Born in Westphalia in western Germany, he returned to his ancestral Poznań in western Poland at age 10. As a teenager he worked in a sugar beet refinery and was active in Polish patriotic organisations. He was 18 when Poland recovered its independence, and in 1920 joined the Polish Army and fought in the Polish-Soviet War. He was discharged after being wounded near Warsaw and returned to inherit his father’s farm near Poznań.

In the 1920s he became active in the Polish People’s Party “Piast” (PSL) and was eventually elected to the Sejm (the Polish Parliament) in 1929. In 1935 he became Vice-Chairman of the executive committee of the PSL, and party President in 1937. He was an active opponent of the authoritarian regime established in Poland after the death of Józef Piłsudski in 1935.

When Nazi Germany invaded Poland in September 1939, he was a private in the Polish army, serving in the defence of Warsaw. After Warsaw’s fall he escaped to Hungary, where he was interned, but soon escaped and made his way to France, where he joined the Polish government in exile as deputy Chairman of the Polish National Council.
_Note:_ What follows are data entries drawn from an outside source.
Computed properties of Sr2CdCu (R3m)

Sr2CdCu was built from Sr2AuCu (R3m) by replacing Au by Cd.

How was it computed?
Structure relaxed by r2SCAN in our DFT code. Relaxed separately: PBEsol (our DFT code).

Computing times, on virtual CPUs of a shared AMD EPYC server
Method | k-points | One run
r2SCAN (our DFT code) | 10×10×10 | 70 s on 1 CPU
PBEsol (our DFT code) | 10×10×10 | 47 s on 1 CPU
rSCAN (VASP) | 10×10×10 | not given
HSE06 (our DFT code) | 8×8×8 | 60 s on 8 CPUs
One run is the wall time to compute the 4-atom cell from scratch, at fixed geometry with those k-points, plus any analysis of its bands, orbitals and charges, which differs between methods.

The plasma energy is the unscreened one, from the bands' slopes on the Fermi surface, which was sampled on a fine grid of its own, and not on the k-mesh. It is not the plasmon's energy, which is shifted by transitions between bands. Among metals that have been measured, Drude fits to optical data mostly come within 10% of such values for simple and noble metals. They are up to about 40% lower for transition metals and their compounds, and lower still for strongly correlated ones. The mean over directions is a root mean square. The resistivity is only the part that phonons cause in a perfect, ordered crystal, by the Boltzmann equation with harmonic phonons and no thermal expansion. In tests, half of 74 compounds measured 1.1 to 2 times r2SCAN's value, or 1.2 to 2.1 times PBEsol's, in part from their defects. A quarter measured more, carbides often several times as much, and a few about a third less than was computed. The mean over directions is the inverse of the mean conductivity, and is near a polycrystal's value.

Where are the atoms?
The crystal is trigonal (R3m). Its primitive cell in POSCAR format:
Sr2CdCu
1.0
-4.5796 0 0
2.2898 -3.9661 0
2.2898 1.322 7.8908
Cu Sr Cd
1 2 1
Direct
0.1625 0.5812 0.7437
0.004 0.002 0.006
0.6527 0.8264 0.4791
0.4948 0.2474 0.7422

What does the calculation predict?
Property | r2SCAN | PBEsol
Formation energy (eV/atom) | −0.137 | −0.112
Volume per atom (Å³) | 35.83 | 34.18
Resistivity from phonons at 300 K (mean over directions), in μΩ cm | 17.3 | 17.9
Drude plasma energy (mean over directions), in eV | 4.37 | 4.17

It has no band gap in r2SCAN. It has none in HSE06 either.

What is known of its stability?
At 0 K, r2SCAN finds no imaginary vibration in a supercell of 256 atoms.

In 1941 he was appointed Minister of the Interior and became Prime Minister Sikorski’s Deputy Prime Minister. When Sikorski was killed in a plane crash in July 1943, Mikołajczyk was appointed as his successor and immediately set about reviving the PSL, which soon became by far the largest party in Poland. He resigned in 1944 and returned to Poland to become Deputy Prime Minister and Minister for Agriculture, but resigned in 1947 in protest over the electoral fraud by the Communist Party and fled the country.

He emigrated to the United States, where he died in 1966 aged 65.